§ **EXERCISE INSTRUCTIONS**
Below are entries; copy exactly the lines from the one with "Q: What does r2SCAN with HSE06 band edges give for F" through the one with "A: The ΔE$_f$(q", both included, and leave out the rest.

§ **RECORDS FOR THIS EXERCISE**
● ● ● ● ● ● ●

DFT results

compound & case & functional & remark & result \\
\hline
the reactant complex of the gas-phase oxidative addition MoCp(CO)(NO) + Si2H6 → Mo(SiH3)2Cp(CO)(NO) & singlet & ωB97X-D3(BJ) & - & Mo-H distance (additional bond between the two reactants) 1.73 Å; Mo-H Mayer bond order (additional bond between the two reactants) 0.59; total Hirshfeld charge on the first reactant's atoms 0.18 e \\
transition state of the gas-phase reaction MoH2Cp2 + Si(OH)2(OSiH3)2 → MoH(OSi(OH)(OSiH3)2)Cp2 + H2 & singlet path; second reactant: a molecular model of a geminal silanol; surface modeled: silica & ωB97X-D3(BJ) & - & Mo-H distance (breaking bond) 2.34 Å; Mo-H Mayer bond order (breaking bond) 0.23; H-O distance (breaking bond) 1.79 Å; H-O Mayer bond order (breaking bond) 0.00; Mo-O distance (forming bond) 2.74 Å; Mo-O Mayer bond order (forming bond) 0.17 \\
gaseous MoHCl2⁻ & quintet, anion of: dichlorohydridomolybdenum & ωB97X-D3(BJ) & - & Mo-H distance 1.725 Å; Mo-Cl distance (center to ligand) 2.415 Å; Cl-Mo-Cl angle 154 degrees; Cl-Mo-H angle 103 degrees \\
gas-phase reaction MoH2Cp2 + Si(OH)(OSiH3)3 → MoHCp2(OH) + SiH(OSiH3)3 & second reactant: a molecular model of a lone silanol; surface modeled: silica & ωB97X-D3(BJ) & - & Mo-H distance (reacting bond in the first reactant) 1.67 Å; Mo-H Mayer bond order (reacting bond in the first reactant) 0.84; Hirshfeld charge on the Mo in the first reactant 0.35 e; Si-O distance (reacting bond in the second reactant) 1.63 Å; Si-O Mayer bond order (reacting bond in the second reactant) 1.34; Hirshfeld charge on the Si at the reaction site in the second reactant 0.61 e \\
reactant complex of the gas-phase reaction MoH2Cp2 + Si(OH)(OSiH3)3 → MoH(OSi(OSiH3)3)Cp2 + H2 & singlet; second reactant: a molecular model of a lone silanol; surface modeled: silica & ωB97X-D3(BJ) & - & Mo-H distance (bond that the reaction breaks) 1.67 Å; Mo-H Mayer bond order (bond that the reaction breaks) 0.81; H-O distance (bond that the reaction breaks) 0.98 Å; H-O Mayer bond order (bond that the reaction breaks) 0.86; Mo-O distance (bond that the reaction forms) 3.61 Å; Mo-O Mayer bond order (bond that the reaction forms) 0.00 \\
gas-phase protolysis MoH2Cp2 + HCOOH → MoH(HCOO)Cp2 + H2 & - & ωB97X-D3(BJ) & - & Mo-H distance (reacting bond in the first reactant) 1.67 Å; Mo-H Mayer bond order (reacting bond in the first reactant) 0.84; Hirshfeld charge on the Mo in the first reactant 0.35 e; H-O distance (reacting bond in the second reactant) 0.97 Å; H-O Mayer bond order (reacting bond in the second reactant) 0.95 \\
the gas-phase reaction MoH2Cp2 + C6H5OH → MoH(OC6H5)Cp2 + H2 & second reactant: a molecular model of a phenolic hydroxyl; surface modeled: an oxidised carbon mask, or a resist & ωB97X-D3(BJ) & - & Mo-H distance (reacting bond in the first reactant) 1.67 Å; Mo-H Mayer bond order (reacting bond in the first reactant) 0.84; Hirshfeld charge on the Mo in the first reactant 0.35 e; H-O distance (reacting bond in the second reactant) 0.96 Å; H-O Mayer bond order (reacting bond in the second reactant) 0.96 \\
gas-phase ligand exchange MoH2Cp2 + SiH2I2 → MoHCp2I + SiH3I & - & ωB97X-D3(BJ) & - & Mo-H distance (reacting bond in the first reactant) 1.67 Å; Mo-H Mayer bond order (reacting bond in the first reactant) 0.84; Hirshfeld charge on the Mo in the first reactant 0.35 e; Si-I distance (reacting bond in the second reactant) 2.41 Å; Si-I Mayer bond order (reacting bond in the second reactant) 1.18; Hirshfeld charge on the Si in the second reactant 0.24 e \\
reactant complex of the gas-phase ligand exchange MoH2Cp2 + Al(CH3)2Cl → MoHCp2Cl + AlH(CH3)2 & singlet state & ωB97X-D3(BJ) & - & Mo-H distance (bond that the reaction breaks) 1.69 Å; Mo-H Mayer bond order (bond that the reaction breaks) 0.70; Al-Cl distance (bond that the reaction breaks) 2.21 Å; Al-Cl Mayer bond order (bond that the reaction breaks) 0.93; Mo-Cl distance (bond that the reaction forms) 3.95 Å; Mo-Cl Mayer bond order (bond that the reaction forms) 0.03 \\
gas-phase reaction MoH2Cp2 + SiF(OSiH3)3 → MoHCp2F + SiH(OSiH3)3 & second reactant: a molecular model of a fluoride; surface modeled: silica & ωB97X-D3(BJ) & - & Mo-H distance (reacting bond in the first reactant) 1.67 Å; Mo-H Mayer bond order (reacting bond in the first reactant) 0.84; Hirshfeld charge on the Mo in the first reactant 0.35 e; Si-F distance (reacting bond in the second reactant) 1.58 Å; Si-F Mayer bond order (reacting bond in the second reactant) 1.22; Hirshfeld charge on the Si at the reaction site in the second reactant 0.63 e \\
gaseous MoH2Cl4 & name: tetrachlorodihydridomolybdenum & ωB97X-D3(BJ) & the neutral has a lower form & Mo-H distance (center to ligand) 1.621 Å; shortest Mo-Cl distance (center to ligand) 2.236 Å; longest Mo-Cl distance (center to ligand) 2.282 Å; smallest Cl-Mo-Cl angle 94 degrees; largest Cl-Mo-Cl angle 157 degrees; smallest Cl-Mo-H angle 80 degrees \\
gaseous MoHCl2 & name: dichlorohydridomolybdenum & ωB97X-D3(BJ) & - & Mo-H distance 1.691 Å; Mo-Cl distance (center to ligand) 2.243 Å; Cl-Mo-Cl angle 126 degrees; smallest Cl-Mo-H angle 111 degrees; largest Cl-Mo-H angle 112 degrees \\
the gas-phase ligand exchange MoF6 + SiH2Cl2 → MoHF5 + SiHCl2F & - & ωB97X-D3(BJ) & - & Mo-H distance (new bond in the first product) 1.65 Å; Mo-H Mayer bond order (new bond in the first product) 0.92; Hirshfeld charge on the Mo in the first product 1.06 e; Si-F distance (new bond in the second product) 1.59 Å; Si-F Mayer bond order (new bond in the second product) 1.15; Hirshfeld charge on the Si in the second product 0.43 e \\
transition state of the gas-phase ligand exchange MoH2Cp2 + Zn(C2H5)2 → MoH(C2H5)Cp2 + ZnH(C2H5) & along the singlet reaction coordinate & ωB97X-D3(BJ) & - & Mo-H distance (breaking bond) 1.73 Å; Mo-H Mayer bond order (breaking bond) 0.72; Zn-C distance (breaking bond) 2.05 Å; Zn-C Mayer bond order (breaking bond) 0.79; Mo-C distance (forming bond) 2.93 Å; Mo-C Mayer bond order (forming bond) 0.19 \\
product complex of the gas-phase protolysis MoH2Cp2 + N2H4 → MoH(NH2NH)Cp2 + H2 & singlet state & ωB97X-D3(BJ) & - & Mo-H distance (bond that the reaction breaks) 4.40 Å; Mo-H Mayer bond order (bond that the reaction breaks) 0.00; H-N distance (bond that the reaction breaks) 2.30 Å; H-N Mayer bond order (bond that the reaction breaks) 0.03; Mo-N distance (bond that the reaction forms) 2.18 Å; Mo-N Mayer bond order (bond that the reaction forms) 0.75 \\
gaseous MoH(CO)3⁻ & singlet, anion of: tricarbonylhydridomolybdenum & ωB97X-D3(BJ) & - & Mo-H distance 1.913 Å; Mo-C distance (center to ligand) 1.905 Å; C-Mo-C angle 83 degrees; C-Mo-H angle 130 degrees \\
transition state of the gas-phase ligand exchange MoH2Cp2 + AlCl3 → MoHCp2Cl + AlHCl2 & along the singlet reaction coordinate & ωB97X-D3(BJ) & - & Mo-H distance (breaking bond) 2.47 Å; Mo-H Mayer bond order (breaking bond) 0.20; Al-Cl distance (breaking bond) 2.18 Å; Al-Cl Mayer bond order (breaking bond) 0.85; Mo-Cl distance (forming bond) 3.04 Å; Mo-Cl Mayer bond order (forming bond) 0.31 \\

● ● ● ● ● ● ●

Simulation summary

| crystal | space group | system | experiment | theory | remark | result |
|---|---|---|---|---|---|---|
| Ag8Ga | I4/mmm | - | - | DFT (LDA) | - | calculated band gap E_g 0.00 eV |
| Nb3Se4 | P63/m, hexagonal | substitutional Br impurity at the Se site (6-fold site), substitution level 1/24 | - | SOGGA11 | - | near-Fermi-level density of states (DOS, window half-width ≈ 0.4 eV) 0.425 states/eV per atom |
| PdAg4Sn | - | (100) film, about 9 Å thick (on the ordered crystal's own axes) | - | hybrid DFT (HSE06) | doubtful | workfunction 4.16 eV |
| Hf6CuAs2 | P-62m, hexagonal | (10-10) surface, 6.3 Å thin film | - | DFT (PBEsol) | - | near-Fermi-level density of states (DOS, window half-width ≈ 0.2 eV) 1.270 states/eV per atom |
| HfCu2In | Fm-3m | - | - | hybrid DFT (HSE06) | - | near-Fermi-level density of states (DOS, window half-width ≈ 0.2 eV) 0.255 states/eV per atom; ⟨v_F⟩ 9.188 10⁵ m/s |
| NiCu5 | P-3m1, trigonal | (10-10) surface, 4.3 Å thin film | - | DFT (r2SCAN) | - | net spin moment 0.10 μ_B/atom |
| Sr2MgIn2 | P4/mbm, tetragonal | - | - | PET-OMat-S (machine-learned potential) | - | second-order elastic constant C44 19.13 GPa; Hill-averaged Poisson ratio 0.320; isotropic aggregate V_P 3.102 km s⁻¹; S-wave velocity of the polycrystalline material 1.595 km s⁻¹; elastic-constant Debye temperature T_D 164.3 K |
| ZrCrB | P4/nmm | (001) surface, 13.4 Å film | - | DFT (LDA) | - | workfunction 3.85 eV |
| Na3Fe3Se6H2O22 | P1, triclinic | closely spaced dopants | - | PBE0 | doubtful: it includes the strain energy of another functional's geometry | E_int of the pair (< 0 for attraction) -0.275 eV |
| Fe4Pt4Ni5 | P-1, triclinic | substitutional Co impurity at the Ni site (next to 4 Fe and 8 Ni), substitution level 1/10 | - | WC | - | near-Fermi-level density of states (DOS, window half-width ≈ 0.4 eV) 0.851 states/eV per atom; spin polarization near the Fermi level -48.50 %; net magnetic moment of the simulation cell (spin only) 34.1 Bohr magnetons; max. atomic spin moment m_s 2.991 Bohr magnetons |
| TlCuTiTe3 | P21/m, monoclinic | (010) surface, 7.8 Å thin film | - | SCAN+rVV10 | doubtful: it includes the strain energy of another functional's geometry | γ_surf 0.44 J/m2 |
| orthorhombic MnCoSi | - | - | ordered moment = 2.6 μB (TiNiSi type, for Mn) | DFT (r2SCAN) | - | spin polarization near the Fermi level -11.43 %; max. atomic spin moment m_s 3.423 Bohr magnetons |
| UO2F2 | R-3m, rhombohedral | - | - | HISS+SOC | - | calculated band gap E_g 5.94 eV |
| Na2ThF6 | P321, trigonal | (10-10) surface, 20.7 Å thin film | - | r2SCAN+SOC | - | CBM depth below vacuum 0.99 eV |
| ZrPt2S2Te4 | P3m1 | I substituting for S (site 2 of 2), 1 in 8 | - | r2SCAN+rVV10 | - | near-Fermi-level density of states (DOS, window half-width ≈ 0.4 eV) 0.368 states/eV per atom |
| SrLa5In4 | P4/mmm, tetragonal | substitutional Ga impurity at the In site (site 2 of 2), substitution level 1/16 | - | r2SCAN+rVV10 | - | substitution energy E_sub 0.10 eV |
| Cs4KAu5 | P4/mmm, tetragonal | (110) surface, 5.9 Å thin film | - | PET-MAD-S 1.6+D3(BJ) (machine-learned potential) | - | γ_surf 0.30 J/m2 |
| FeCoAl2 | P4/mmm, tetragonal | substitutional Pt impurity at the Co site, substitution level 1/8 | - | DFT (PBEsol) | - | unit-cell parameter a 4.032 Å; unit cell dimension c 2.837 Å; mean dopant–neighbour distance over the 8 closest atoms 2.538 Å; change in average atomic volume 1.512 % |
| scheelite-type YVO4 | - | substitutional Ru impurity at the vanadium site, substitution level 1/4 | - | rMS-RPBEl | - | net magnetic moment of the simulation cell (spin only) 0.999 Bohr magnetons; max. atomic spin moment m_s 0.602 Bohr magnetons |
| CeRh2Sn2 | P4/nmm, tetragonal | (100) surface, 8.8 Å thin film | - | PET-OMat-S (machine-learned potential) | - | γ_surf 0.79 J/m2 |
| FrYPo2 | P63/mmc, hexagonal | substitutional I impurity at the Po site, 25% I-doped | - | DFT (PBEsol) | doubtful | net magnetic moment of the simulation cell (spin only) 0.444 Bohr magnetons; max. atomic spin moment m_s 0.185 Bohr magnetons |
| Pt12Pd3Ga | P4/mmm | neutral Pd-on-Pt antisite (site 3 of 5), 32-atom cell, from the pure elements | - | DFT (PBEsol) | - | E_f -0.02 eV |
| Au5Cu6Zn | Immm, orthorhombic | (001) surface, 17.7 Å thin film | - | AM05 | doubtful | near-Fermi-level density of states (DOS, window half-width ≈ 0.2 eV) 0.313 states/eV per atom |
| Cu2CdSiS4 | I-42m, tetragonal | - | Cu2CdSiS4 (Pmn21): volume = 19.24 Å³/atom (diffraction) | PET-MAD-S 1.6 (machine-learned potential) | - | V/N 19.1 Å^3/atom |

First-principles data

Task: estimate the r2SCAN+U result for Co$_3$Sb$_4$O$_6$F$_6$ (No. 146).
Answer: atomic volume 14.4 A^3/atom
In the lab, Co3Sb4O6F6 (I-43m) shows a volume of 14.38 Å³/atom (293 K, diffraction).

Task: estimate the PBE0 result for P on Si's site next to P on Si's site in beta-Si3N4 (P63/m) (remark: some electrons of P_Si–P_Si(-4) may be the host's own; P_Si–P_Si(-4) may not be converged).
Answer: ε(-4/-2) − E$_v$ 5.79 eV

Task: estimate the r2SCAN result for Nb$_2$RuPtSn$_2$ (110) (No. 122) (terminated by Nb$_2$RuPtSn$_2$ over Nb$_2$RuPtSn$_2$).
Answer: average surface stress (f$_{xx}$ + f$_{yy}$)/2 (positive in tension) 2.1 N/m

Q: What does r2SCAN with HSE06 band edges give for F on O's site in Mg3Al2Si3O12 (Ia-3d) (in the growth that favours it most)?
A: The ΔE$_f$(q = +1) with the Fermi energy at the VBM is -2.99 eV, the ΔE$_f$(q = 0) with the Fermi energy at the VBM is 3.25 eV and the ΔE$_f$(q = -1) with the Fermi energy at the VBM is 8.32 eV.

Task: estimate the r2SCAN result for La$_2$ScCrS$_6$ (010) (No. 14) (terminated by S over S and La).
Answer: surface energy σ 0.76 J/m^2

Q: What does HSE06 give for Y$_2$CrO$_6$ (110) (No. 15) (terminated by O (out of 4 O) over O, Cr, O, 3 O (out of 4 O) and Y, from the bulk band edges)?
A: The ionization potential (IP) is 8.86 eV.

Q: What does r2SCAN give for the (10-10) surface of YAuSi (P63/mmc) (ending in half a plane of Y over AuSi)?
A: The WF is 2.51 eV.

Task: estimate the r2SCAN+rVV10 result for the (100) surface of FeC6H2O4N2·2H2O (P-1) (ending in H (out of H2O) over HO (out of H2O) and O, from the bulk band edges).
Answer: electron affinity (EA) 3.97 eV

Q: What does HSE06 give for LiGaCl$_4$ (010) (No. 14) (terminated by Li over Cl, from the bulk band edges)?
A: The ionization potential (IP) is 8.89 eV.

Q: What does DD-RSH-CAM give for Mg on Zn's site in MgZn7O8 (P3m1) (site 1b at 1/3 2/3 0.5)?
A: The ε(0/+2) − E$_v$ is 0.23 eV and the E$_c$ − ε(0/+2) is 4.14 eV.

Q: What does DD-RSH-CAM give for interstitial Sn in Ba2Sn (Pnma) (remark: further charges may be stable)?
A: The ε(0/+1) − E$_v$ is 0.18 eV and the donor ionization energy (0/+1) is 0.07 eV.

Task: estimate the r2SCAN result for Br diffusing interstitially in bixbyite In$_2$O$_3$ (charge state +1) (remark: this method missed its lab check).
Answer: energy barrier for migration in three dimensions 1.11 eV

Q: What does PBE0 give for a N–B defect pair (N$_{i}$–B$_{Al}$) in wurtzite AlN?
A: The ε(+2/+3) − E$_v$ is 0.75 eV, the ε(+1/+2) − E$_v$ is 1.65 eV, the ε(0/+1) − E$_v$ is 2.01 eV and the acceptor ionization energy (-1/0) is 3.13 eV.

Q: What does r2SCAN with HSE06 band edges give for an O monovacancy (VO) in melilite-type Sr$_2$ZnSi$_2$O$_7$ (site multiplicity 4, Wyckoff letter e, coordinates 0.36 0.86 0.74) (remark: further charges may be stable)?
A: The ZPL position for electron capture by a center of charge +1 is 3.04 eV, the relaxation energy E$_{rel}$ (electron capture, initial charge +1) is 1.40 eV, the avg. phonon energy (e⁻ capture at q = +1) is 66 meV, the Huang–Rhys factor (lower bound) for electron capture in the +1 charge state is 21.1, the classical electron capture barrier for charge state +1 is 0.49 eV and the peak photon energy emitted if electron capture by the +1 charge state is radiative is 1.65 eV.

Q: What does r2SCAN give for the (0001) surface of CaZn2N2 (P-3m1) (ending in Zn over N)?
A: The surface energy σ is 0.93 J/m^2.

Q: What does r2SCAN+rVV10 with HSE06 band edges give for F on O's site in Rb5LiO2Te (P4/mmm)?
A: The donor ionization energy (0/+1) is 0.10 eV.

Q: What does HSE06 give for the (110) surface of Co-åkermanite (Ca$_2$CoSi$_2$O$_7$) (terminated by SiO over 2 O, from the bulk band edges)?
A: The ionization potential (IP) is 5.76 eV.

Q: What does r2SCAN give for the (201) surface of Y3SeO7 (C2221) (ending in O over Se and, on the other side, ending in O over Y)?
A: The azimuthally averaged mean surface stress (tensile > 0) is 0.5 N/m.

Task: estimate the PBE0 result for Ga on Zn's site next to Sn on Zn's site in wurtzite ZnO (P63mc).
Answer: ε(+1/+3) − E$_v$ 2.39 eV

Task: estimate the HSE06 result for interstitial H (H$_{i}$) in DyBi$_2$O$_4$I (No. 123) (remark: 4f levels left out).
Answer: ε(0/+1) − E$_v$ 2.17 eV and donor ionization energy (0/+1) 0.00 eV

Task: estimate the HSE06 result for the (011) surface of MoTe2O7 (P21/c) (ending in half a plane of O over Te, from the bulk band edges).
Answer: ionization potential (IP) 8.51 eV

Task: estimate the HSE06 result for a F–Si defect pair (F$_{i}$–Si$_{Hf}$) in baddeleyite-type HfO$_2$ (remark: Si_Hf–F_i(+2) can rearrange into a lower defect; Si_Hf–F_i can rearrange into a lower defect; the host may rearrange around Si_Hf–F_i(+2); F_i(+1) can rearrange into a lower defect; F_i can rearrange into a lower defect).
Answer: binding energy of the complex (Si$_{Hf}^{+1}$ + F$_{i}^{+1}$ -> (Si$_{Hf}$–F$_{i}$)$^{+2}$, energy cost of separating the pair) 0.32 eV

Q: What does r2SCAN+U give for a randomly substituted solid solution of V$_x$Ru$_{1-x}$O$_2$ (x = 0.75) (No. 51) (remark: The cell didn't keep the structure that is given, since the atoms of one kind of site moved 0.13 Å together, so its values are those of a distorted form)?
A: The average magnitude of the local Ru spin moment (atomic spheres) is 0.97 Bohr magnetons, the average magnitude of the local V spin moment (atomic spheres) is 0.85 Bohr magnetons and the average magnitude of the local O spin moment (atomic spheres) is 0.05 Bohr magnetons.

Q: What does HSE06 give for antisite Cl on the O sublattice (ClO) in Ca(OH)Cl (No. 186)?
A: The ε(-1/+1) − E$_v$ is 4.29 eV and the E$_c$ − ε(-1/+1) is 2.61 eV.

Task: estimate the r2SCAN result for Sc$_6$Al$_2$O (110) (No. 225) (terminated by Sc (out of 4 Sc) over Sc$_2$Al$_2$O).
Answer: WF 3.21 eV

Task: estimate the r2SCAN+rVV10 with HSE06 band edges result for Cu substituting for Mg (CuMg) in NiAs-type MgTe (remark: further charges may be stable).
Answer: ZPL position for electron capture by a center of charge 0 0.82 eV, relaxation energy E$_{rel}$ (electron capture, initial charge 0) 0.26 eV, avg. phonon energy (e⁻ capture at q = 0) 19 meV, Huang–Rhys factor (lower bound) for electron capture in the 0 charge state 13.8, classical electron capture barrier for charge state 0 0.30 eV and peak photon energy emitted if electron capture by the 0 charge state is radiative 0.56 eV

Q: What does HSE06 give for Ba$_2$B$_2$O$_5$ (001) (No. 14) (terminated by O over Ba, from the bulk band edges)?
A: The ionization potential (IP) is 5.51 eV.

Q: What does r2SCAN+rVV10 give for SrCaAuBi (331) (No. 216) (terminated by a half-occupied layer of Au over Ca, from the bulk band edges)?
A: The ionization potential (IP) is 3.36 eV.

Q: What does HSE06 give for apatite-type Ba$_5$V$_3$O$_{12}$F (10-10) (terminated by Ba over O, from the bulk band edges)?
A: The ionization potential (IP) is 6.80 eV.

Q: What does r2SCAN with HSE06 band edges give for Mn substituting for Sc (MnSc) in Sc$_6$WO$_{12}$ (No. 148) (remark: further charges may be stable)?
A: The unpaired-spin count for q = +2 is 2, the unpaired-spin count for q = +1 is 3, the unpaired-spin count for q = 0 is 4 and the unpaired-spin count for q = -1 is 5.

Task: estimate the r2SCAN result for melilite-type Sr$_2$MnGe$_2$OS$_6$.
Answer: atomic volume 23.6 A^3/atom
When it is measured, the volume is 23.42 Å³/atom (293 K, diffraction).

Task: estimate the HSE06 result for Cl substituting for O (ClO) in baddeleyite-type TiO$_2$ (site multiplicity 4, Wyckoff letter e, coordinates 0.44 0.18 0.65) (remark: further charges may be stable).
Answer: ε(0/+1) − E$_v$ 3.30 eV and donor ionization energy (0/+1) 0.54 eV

● ● ● ● ● ● ●

§ **SOLUTION FOR THIS TASK**
Q: What does r2SCAN with HSE06 band edges give for F on O's site in Mg3Al2Si3O12 (Ia-3d) (in the growth that favours it most)?
A: The ΔE$_f$(q = +1) with the Fermi energy at the VBM is -2.99 eV, the ΔE$_f$(q = 0) with the Fermi energy at the VBM is 3.25 eV and the ΔE$_f$(q = -1) with the Fermi energy at the VBM is 8.32 eV.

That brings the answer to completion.